-- Requirement A --
According to the discussion of telephone numbers, to which country did the previous but one owners of the house reportedly emigrate?
-- Requirement B --
Decide whether each statement agrees with the discussion of telephone numbers, answering yes or no and quoting the deciding words: (i) the hotel in the joke had a toll-free number; (ii) the woman in the joke gave callers the wrong number at first; (iii) the return to one line came when broadband replaced ISDN.

-- Text excerpt --

◆ ◆ ◆ ◆ ◆

All local calls will requrie the full number, includiung area code.
At the moment on your exchange a number that begins with "0" goes in one direction (the National Trunk network) whereas numbers that don't stay local - so you can't have a local phone number beginning with 0.
To add an extra number I imagine would require issusing a whole lot of people a new number causing issues for people phoning into that area from outside; whereas by forcing local calls to use the full STD code the change is seemless from outside the local area.
Personally, working in a national call centre it irritates the heck out of me when people don't give the area code (like I know where you are), so enforcing local calls to use the area code to me is a good thing.
I was stupid enough to take the phone-number already allocate to the line to the house we bought. It had been empty for a couple of years and so I thought nothing of it. However 4 years later we are STILL getting calls from debt collectors for the previous but 1 owners. We hear they emigrated to Spain. Swines.
3 numbers, was originally 1, now back to original 1
The second line number was the local catalogue bargain shop and used to get calls and faxes, ended up using line 1 for that phone rather than its own line.
Returned to 1 line when broadband replaced ISDN.
Can't remember the ISDN number now at all.
Well not really reused... There was a joke floating around some years ago about a woman who moved into a new house and got a telephone number which was the same as a major hotel in the city, except the hotel had an 800 (toll free) number... hers was 415-253-nnnn, the hotel's toll free number was 800-253-nnnn. Soon she started getting calls all day long for reservations, and for banquets, wedding receptions, etc. At first she gave the callers the correct number. Then she tried to get the hotel to change their number... no dice, they had many thousands of dollars in advertising in circulation. Finanlly, when nothing seemed to work, she started "taking" all the reservations, etc., and of course, not doing anything with them. People were arriving expecting a room, or a banquet, or a wedding reception, and of course the hotel knew nothing about them... After a few months of that, the hotel's reputation tanked, and it was bought out by another chain. The first thing the chain did was come to the lady and ask her to work with them... they changed their 800 number, and paid the woman a substantial sum to refer calls to the correct number, which she gladly accepted. The final thing she did was to change HER number, and have the telephone company forward all calls for her old number to the hotel. Don't know if the joke is really true or not, but it's fun reading.

◆ ◆ ◆ ◆ ◆

-- Supplied entries --
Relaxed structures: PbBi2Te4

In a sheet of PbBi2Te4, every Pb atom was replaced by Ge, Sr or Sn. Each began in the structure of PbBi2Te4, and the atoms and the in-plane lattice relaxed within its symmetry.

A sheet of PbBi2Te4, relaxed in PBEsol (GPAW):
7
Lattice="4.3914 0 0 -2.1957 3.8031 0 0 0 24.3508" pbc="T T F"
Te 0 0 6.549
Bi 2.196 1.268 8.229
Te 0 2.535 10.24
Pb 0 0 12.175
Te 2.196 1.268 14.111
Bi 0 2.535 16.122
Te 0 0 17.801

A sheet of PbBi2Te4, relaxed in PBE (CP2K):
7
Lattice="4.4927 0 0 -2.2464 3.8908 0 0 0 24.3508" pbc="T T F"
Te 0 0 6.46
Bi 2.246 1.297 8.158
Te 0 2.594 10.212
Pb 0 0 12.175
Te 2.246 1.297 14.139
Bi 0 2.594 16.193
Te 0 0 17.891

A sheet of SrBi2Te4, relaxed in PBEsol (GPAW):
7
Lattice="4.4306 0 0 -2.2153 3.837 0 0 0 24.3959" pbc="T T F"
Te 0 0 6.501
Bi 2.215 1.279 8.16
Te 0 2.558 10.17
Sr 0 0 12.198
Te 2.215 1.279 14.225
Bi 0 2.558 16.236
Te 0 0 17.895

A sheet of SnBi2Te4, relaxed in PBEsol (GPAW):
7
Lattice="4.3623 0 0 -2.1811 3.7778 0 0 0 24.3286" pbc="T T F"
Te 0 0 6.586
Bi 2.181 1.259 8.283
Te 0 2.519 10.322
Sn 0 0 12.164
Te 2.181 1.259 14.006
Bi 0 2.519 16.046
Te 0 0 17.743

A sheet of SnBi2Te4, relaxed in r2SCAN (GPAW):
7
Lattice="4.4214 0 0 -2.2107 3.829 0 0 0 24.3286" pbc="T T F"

◆ ◆ ◆ ◆ ◆

-- Your response A --
Spain.

-- Your response B --
(i) Yes: "the hotel had an 800 (toll free) number".
(ii) No: "At first she gave the callers the correct number."
(iii) Yes: "Returned to 1 line when broadband replaced ISDN."